The ruling oligarchy was forced to turn for support to the newly rich merchant and landowning middle classes, and to an army much more interested in internal affairs than foreign adventures, but by 1917 it faced serious opposition from elements of both groups. As pressure for Catalan independence mounted in Barcelona, and the Army began organising its own political institutions in the name of centrism, the monarchist government of Count Romanones was forced to resign in April 1917. Romanones was replaced by a series of prime ministers increasingly sympathetic to the military, which gained further influence at the centre in direct proportion to the threat level posed by the regime’s third big problem – the socialist revolutionary forces that were gaining support in the wake of Russia’s world-shaking February Revolution.

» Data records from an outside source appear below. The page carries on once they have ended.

First-principles data

iron boride (FeB) [Cmcm, No. 63], (001) facet, 8.9 Å thick layer; DFT-PBE; work function φ 4.80 eV; vs measured: FeB (Pnma): work function = 3.6 eV
VGeSn [Fdd2, No. 43], (010) facet, 6.7 Å thick layer; DFT-r2SCAN (remark: doubtful); work function φ 4.39 eV
calcium silicide (CaSi₂), (112̄0) slab, with a thickness of about 12 Å; DFT-PBEsol; work function φ 3.99 eV
AuSb2 [Pa-3], (001) surface, 6.8 Å film; DFT-PBE (remark: doubtful: the cells may differ in a second way, such as a distortion that only some of them made, so their differences needn't come from the stated change); work function φ 4.53 eV
intermetallic Pt₃Au [C2/c, No. 15], (001) facet, 6.9 Å thick layer; PW91; work function φ 5.76 eV
intermetallic CdIn₃ [P6₃/mmc, No. 194], (0001) facet, 10.8 Å thick layer; DFT-PBE; work function φ 3.82 eV
AlB2-type ThAl₂, (112̄0) facet, 4.4 Å thick layer; DFT-PBEsol; work function φ 4.09 eV
rhenium aluminum boride (Re₂AlB₂) [Cmmm, No. 65], (110) facet, 11.7 Å thick layer; DFT-r2SCAN; work function φ 4.84 eV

compound; space group; experiment; method; mean atomic volume [Å^3/atom]
Al2InPt8; C2/m; -; r²SCAN; 15.4
AuRbSe; Cmcm; volume = 31.76 Å³/atom (diffraction); r²SCAN+rVV10; 31.3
Calculated properties

crystal; space group; functional; calculated bandgap energy [eV]
CuGaBr4; P-42c; r2SCAN; 2.01
Cs2RbYF6; Fm-3m; r2SCAN; 7.22
LiCo2O3; P-1; r2SCAN+U; 0.92
CeCrOsO6; P312; r2SCANh; 1.88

Simulation summary

According to r²SCAN, SrCa4O5 [C2/m] (+1.6% biaxial strain in the (001) plane) has a largest Ca–ligand distance in the first coordination shell of 2.479 Å and a strain component in the direction normal to (001) of -0.880 %. At the r²SCAN level, orthorhombic Ba6SrCa2Zn3 [Cmm2, No. 35] (+1.5% biaxial strain parallel to (001)) shows a largest Ca–ligand distance in the first coordination shell of 3.329 Å and a strain component in the direction normal to (001) of -0.984 %. According to r²SCAN, orthorhombic CaScZn4 [Pmmm, No. 47] (+1% biaxial strain parallel to (001)) has a largest Ca–ligand distance in the first coordination shell of 3.372 Å and a strain component in the direction normal to (001) of -0.518 %. According to r²SCAN, BaCaIr2Ge6 [Amm2] has a largest Ca–ligand distance in the first coordination shell of 3.538 Å. According to HSE06, monoclinic Ca2In3GaTe8 [Pm, No. 6] (+2.4% biaxial strain parallel to (010)) has a largest Ca–ligand distance in the first coordination shell of 3.691 Å and a strain component in the direction normal to (010) of -1.169 %. According to r²SCAN, monoclinic CaCu2Sn2 [C2/m, No. 12] (uniaxial strain ∥ [001]: -1.5%) has a largest Ca–ligand distance in the first coordination shell of 3.855 Å and an avg. transverse strain εT of 0.519 %. According to r²SCAN, CaMgO2 [Pmmn] (+0.8% biaxial strain in the (001) plane) has a largest Ca–ligand distance in the first coordination shell of 2.392 Å and a strain component in the direction normal to (001) of -0.385 %. According to HSE06, monoclinic Ca2MoO5 [C2, No. 5] (3 GPa) has a largest Ca–ligand distance in the first coordination shell of 2.598 Å and a relative volume change of -3.626 %. According to r²SCAN, Ca2N2S [C2/c] (+0.8% uniaxial strain along [010]) has a largest Ca–ligand distance in the first coordination shell of 2.918 Å and an avg. transverse strain εT of -0.169 %. At the HSE06 level, orthorhombic CaMgSeS [Amm2, No. 38] (uniaxial strain ∥ [010]: -3.6%) shows a largest Ca–ligand distance in the first coordination shell of 3.017 Å and an avg. transverse strain εT of 0.816 %. At the r²SCAN level, monoclinic Ca4LaB3O10 [Cm, No. 8] (7.5 GPa) shows a largest Ca–ligand distance in the first coordination shell of 2.709 Å and a relative volume change of -6.160 %.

With DFT (r2SCAN), we obtain for Y2MnS4 (Fd-3m) a K0 of 67 GPa.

SrCrTi(PO4)3 (R3c) / r2SCAN+U shifted to the HSE06 gap / n(0) 1.76 / high-frequency dielectric constant ε_∞ 3.09 / 589 nm refractive index 1.79 / Δn(λ → ∞) 0.037 / birefringence at a wavelength of 589 nm 0.039 / reciprocal dispersive power 29
BaMg2OsH8 (P42/mmc) / r2SCAN shifted to the HSE06 gap / n(0) 2.04 / high-frequency dielectric constant ε_∞ 4.16 / 589 nm refractive index 2.09 / Δn(λ → ∞) 0.047 / birefringence at a wavelength of 589 nm 0.058 / reciprocal dispersive power 26
La3SbS6 (Cmc21) / r2SCAN+rVV10 shifted to the HSE06 gap / n(0) 2.65 / high-frequency dielectric constant ε_∞ 7.04 / 589 nm refractive index 3.07 / Δn(λ → ∞) 0.221 / birefringence at a wavelength of 589 nm 0.428 / direct absorption edge (α = 1 μm⁻¹) 2.23 eV
W3MoTe4Se4 (P3m1) / r2SCAN shifted to the HSE06 gap + SOC / n(0) 3.73 / high-frequency dielectric constant ε_∞ 13.9 / 589 nm refractive index 4.23 / Δn(λ → ∞) 0.784 / birefringence at a wavelength of 589 nm 0.948 / direct absorption edge (α = 1 μm⁻¹) 1.30 eV
C2H7MnO8P (P21/c) / r2SCAN+U+rVV10 shifted to the HSE06 gap / n(0) 1.63 / high-frequency dielectric constant ε_∞ 2.66 / 589 nm refractive index 1.65 / Δn(λ → ∞) 0.131 / birefringence at a wavelength of 589 nm 0.136 / reciprocal dispersive power 62
Ca5P3H (P63/mcm) / r2SCAN shifted to the HSE06 gap / n(0) 2.78 / high-frequency dielectric constant ε_∞ 7.74 / 589 nm refractive index 3.25 / Δn(λ → ∞) 0.055 / birefringence at a wavelength of 589 nm 0.005 / direct absorption edge (α = 1 μm⁻¹) 1.71 eV
Na4Pa3UN8 (R-3m) / r2SCAN shifted to the HSE06 gap / n(0) 2.32 / high-frequency dielectric constant ε_∞ 5.39 / 589 nm refractive index 2.41 / Δn(λ → ∞) 0.375 / birefringence at a wavelength of 589 nm 0.413 / reciprocal dispersive power 20
DyCoH6 (R-3m) / r2SCAN shifted to the HSE06 gap / n(0) 2.49 / high-frequency dielectric constant ε_∞ 6.20 / 589 nm refractive index 2.62 / Δn(λ → ∞) 0.083 / birefringence at a wavelength of 589 nm 0.102 / direct absorption edge (α = 1 μm⁻¹) 3.49 eV
TlTmSe2 (R-3m) / r2SCAN+rVV10 shifted to the HSE06 gap / n(0) 2.75 / high-frequency dielectric constant ε_∞ 7.59 / 589 nm refractive index 3.01 / Δn(λ → ∞) 0.123 / birefringence at a wavelength of 589 nm 0.162 / direct absorption edge (α = 1 μm⁻¹) 2.93 eV
CaUSi2O7 (C2) / r2SCAN+U shifted to the HSE06 gap / n(0) 1.74 / high-frequency dielectric constant ε_∞ 3.03 / 589 nm refractive index 1.76 / Δn(λ → ∞) 0.042 / birefringence at a wavelength of 589 nm 0.045 / reciprocal dispersive power 48
H2BOF3 (P21/c) / r2SCAN+rVV10 shifted to the HSE06 gap / n(0) 1.37 / high-frequency dielectric constant ε_∞ 1.87 / 589 nm refractive index 1.37 / Δn(λ → ∞) 0.028 / birefringence at a wavelength of 589 nm 0.028 / reciprocal dispersive power 150
LaCuSnS3 (P21/m) / r2SCAN shifted to the HSE06 gap / n(0) 2.91 / high-frequency dielectric constant ε_∞ 8.47 / 589 nm refractive index 3.37 / Δn(λ → ∞) 0.233 / birefringence at a wavelength of 589 nm 0.548 / direct absorption edge (α = 1 μm⁻¹) 1.99 eV
silicon disulfide (Pna21) / r2SCAN shifted to the HSE06 gap / n(0) 2.26 / high-frequency dielectric constant ε_∞ 5.13 / 589 nm refractive index 2.35 / Δn(λ → ∞) 0.026 / birefringence at a wavelength of 589 nm 0.021 / reciprocal dispersive power 21
K2LaPuSe4 (P2/m) / r2SCAN+rVV10 shifted to the HSE06 gap / n(0) 2.22 / high-frequency dielectric constant ε_∞ 4.91 / 589 nm refractive index 2.37 / Δn(λ → ∞) 0.190 / birefringence at a wavelength of 589 nm 0.321 / direct absorption edge (α = 1 μm⁻¹) 2.41 eV
chromium(III) arsenate (Imma) / r2SCAN+U shifted to the HSE06 gap / n(0) 1.84 / high-frequency dielectric constant ε_∞ 3.39 / 589 nm refractive index 1.87 / Δn(λ → ∞) 0.093 / birefringence at a wavelength of 589 nm 0.097 / reciprocal dispersive power 37
Sr2HgSbP (Cmc21) / r2SCAN+rVV10 shifted to the HSE06 gap / n(0) 3.44 / high-frequency dielectric constant ε_∞ 11.8 / 589 nm refractive index 3.90 / Δn(λ → ∞) 0.401 / birefringence at a wavelength of 589 nm 0.578 / direct absorption edge (α = 1 μm⁻¹) 0.67 eV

Displaying the same, almost touching optimism that characterised some of the Russian Provisional Government’s behaviour, Spanish socialists made a bid for revolution in August 1917. The Workers’ General Union (UGT), by far the biggest in Spain, reacted to the failure of a railway workers’ strike to halt traffic by announcing its expansion into a general strike on 14 August. Called in conjunction with the anarchist National Confederation of Labour (CNT) and the small Socialist Workers’ Party (PSOE), the strike’s stated aim was the downfall of the monarchy, but the end of apathy isn’t quite the same as revolutionary fervour. Despite strong support in some cities (especially Barcelona) the strike was ignored by most workers, caused only temporary disruption and collapsed within a few days.
After a period of falling membership and squabbling between moderate union reformers, separatists, anarchists and socialist revolutionaries, mass, left-wing politics would return to the national stage with a second, far more successful general strike in 1919. In the meantime the failed strike of 1917 gave the regime and the Army an excuse to impose martial law, and to use violence to suppress strikers wherever they took to the streets.
Military support would continue prop up the regime for the remainder of War, representing the strengthening right wing of an increasingly, irrevocably polarized political landscape. The Army would eventually run out of patience with separatists, socialists and liberals in 1923, when a coup d’état saw Catalan General Miguel Primo de Rivera take power as dictator under the nominal leadership of King Alfonso XIII. Alfonso was driven into exile less than a year after Primo de Rivera’s death in 1930, but all the divisions exposed by Spain’s hothouse exploitation during the First World War resurfaced under a Spanish Republic that presided over the nation’s slide to civil war in 1936.
So the links between world war and civil war in Spain are as definite as they are generally ignored, and history offers a fairly straight line from civil war via Franco to modern Spain. Nobody’s pretending the old Bourbon monarchy would still be presiding over a semi-feudal sump of decadent corruption if the First World War hadn’t come along, but there’s no denying that, hundreds of kilometres behind the backs of Haig’s poor, mud-soaked Tommies, a fundamental strand of European culture was being painfully resuscitated to meet the conflict’s insatiable demands.